Exercise aim
Using the forum thread on AlwaysHalt, answer these short questions.
(a) With words of what length does the enumeration described in the thread start?
(b) Who is named as having answered?
(c) Which reduction is called "rather trivial"?

Passage provided

....

I was doing some complexity theory exercices and I came over this one:

$AlwaysHalt = \{R(M) | M$ halts with all $x \in \{0,1\}^*\}$

Is $AlwaysHalt$ recursively enumerable?

I would say YES and construct the following TM that accepts this language:

Enumerate all $x \in \{0,1\}^*$ starting with length 1 and then increasing the length in every iteration and try the current $x$ with our TM $M$. We only care about those machines $M$ that halt with all words (we do not care if we do not halt, it would only mean that $R(M)$ is not in our language) so each $x$ will halt eventually. There is only countably many words $x \in \{0,1\}$ so we can do that.

However, I am not sure if this is a correct proof? Can I enumerate all words from and infinite (but countable) language to show that a TM behaves in some way on every single one of them?

#### Answered By : Ran G.

Consider the language $ALL_{TM}$ (sometimes also called $L_{\Sigma^*}$) $$ALL_{TM}=\{\langle M \rangle: M \text{ is a TM and } L(M)=\Sigma^*\}$$

It is well known that $ALL_{TM}$ is not RE (nor co-RE). See, e.g., this question (and search for other related questions on this site).

From this fact, it is easy to see that AlwaysHalt cannot be RE: a reduction $$ALL_{TM} \le AlwaysHalt$$ is rather trivial.

....

Data excerpts
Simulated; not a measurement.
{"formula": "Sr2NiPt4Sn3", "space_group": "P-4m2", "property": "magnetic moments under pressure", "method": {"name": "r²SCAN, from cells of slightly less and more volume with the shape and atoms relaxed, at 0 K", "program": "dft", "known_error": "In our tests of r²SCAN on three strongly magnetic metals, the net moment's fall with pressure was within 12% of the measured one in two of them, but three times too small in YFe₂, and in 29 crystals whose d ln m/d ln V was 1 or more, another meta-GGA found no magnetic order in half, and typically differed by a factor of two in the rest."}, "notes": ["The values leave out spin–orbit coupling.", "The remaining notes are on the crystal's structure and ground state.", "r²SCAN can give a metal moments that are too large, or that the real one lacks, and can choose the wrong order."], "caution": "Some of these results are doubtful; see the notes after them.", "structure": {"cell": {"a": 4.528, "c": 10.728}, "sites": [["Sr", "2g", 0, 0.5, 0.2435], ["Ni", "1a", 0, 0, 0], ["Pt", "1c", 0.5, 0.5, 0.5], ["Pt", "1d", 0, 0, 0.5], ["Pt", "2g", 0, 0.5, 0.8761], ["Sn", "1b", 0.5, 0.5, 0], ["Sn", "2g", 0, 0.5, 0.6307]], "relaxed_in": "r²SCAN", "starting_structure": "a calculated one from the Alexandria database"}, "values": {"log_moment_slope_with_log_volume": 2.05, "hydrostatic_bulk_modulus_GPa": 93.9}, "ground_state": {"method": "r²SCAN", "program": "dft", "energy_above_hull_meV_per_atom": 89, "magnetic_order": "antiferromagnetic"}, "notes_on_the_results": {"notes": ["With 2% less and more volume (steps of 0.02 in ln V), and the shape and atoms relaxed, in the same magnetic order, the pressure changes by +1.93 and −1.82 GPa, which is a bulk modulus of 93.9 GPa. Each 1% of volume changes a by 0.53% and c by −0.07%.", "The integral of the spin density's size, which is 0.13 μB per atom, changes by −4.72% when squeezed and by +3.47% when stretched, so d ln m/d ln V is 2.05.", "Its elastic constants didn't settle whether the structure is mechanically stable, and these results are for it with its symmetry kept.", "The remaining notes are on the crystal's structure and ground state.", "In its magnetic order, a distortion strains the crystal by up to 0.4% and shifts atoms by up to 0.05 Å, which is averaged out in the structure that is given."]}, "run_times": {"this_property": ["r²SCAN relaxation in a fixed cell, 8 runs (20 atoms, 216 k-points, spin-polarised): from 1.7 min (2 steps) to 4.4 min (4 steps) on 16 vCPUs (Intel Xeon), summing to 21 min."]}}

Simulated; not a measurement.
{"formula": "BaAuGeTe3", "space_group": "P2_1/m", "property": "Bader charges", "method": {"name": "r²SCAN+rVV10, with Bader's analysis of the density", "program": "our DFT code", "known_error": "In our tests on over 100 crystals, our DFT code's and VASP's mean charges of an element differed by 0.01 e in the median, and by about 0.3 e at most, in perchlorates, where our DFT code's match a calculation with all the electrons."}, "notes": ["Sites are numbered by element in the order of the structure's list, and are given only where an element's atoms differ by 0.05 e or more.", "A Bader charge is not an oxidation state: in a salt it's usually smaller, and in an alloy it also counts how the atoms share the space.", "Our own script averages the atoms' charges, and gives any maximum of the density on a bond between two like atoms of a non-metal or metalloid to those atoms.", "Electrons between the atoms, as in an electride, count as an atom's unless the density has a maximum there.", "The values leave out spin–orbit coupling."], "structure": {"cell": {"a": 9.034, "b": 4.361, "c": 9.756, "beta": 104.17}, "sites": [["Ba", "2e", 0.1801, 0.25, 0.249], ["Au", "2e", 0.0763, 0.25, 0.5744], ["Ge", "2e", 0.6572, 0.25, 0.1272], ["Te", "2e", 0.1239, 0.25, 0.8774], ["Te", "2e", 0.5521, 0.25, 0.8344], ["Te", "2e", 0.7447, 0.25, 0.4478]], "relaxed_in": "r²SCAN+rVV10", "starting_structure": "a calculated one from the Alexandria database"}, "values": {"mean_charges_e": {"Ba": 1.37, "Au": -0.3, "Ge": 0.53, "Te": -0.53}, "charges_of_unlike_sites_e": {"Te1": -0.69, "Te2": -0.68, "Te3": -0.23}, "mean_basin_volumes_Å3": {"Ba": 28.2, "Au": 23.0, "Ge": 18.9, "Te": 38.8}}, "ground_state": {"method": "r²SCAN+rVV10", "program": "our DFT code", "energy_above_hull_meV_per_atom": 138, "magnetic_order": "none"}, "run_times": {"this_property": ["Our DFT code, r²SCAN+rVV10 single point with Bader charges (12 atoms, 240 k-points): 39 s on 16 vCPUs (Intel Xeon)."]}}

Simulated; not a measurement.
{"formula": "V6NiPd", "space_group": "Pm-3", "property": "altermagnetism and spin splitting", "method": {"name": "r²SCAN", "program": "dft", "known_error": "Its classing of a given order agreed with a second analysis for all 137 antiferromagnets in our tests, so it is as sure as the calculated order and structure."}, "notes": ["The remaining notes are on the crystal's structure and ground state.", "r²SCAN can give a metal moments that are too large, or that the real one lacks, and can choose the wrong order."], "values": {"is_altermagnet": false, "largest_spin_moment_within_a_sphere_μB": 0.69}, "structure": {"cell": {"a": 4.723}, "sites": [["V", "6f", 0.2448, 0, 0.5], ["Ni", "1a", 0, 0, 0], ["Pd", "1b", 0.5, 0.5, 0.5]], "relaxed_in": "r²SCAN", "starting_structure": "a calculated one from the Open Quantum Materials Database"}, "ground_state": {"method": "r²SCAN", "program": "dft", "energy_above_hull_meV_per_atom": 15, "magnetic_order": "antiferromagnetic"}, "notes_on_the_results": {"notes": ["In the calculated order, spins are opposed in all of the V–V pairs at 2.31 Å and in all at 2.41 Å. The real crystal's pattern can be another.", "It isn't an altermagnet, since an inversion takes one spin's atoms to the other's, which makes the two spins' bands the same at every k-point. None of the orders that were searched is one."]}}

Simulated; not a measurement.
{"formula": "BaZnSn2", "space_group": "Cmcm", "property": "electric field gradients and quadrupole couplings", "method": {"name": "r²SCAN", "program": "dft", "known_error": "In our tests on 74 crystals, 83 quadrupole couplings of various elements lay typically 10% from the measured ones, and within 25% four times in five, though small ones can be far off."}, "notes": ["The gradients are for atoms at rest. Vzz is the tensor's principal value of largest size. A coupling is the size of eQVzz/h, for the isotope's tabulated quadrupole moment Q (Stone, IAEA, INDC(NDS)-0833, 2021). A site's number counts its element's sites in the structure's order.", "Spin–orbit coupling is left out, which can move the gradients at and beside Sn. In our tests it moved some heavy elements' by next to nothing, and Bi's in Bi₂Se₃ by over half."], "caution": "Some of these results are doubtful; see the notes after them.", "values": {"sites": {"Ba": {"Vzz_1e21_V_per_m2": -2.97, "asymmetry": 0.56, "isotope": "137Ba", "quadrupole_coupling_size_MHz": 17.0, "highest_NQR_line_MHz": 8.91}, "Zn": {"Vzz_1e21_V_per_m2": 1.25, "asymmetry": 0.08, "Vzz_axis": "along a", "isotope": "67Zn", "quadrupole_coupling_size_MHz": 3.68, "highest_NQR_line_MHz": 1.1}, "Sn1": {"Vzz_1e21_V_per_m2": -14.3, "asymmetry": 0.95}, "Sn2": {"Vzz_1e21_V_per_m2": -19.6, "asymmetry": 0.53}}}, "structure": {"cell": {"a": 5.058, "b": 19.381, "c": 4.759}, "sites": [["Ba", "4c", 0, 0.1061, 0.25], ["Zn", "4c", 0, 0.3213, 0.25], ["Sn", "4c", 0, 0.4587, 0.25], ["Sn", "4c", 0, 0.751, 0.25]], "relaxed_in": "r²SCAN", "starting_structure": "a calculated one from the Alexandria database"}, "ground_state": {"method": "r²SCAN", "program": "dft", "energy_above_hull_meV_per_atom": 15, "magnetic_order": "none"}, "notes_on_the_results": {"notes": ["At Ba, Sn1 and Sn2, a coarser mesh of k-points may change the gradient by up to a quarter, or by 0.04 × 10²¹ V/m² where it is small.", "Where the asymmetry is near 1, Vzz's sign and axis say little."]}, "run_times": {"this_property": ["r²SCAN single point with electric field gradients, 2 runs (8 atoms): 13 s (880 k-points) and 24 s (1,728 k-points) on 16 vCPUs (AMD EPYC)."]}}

....

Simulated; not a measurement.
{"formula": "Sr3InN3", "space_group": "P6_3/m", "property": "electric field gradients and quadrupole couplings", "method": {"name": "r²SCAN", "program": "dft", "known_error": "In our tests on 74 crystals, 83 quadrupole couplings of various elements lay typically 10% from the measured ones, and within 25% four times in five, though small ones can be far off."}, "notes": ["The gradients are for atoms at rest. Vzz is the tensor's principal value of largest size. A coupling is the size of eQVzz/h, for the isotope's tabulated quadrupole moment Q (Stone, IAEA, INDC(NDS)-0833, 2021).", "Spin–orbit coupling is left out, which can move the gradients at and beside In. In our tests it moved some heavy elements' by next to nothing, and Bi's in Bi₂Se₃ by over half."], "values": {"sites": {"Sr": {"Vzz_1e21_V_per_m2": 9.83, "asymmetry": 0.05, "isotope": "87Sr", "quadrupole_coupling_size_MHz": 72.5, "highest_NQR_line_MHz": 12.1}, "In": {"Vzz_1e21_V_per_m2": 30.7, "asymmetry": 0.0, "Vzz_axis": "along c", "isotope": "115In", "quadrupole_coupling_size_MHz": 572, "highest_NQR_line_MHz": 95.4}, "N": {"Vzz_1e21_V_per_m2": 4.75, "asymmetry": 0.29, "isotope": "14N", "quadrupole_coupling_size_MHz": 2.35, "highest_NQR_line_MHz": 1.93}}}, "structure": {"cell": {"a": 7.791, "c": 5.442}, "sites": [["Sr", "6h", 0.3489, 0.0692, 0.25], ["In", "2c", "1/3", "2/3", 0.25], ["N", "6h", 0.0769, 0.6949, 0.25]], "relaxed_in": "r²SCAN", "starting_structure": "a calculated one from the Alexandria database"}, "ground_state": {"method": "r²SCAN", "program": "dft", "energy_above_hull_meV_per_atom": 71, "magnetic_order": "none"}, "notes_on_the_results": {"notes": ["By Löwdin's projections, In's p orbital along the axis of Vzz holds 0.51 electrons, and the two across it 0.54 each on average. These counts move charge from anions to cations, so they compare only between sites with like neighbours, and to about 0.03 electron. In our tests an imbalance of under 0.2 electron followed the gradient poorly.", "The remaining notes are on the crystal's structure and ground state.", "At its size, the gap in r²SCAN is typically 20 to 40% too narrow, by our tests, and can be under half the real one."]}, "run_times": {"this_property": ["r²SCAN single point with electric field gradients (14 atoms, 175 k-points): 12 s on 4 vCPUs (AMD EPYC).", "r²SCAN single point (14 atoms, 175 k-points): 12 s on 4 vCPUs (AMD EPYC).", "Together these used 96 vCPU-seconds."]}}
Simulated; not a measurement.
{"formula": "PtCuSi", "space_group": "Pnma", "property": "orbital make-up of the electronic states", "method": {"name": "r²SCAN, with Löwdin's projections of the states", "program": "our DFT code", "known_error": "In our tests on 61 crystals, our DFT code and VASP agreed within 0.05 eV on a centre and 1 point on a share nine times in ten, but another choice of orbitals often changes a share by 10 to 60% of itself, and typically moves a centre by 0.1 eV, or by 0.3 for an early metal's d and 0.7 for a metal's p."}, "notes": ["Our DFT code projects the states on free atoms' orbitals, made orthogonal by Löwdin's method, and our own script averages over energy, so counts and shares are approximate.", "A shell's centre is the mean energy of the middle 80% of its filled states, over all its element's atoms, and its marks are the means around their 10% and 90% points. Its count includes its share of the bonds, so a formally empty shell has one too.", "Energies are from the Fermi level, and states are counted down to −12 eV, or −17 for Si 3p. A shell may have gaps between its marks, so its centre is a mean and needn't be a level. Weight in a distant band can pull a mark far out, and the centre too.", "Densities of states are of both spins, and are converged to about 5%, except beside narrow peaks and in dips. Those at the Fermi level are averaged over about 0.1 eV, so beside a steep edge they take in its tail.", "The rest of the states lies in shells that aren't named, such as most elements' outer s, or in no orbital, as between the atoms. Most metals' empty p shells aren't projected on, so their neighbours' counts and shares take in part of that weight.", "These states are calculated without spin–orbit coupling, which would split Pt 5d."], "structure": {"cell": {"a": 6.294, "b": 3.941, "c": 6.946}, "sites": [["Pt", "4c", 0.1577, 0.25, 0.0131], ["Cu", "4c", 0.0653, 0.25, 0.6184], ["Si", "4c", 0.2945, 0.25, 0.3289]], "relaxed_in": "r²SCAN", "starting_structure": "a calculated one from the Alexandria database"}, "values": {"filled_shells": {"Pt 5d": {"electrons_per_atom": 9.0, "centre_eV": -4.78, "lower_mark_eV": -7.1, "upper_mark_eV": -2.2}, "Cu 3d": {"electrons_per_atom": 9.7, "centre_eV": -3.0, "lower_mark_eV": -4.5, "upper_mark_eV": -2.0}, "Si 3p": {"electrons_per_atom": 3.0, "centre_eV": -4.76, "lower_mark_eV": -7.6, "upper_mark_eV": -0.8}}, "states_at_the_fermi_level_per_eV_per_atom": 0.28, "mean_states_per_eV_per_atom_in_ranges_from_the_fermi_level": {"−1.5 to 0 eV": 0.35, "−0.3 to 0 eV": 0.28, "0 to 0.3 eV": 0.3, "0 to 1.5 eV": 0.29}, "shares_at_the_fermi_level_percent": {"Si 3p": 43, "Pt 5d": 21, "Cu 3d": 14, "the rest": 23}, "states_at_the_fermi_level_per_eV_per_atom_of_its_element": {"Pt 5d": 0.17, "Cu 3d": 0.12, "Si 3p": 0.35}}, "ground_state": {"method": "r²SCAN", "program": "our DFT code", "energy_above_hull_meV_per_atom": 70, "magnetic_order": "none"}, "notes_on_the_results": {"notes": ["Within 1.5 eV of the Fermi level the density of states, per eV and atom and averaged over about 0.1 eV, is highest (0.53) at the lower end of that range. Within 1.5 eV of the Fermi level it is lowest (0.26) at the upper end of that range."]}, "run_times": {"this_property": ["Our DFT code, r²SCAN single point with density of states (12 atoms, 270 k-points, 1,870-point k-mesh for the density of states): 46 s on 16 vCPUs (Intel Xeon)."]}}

....

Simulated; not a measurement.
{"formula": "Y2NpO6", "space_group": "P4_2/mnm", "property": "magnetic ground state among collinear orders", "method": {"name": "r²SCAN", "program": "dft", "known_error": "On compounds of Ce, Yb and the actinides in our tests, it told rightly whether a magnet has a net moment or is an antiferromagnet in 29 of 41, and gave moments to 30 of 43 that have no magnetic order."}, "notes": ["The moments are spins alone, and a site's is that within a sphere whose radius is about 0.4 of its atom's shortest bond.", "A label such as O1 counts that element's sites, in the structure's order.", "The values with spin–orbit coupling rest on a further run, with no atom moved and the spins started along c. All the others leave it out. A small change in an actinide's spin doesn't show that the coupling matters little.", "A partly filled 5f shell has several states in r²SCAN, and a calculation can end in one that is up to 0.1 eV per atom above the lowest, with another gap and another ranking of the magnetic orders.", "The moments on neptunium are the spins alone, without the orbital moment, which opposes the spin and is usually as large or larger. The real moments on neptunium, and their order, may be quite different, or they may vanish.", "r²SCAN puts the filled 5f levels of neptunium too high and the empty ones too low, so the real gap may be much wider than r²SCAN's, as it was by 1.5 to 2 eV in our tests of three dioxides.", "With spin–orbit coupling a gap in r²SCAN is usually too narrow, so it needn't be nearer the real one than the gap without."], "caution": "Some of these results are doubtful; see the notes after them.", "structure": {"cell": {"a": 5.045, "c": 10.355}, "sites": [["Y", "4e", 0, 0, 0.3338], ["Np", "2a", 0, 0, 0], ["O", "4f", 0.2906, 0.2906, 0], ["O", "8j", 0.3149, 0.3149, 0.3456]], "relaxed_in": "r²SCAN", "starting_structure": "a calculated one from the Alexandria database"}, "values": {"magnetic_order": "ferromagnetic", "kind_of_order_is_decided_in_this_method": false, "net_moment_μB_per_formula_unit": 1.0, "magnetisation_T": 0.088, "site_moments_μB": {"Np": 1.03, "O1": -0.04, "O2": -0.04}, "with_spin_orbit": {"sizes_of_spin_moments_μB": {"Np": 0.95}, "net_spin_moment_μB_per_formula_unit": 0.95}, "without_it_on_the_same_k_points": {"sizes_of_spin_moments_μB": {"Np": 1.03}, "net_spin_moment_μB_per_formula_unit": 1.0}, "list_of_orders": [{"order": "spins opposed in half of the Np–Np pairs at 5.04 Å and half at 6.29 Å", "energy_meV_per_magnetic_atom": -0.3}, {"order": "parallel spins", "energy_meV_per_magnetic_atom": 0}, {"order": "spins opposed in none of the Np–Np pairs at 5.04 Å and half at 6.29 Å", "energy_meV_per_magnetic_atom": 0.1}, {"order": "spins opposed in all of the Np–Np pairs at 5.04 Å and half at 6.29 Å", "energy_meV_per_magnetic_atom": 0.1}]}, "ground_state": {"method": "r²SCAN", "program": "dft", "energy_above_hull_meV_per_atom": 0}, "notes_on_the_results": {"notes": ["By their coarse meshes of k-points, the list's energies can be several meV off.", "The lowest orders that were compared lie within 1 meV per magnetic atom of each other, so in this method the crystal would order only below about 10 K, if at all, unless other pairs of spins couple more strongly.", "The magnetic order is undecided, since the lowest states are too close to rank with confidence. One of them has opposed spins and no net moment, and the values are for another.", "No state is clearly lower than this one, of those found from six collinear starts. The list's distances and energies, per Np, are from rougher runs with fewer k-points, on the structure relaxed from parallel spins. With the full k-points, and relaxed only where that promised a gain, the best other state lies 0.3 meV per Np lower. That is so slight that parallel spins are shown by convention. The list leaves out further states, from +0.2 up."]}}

....

Output for this exercise
(a) Length 1.
(b) Ran G.
(c) The reduction $ALL_{TM} \le AlwaysHalt$.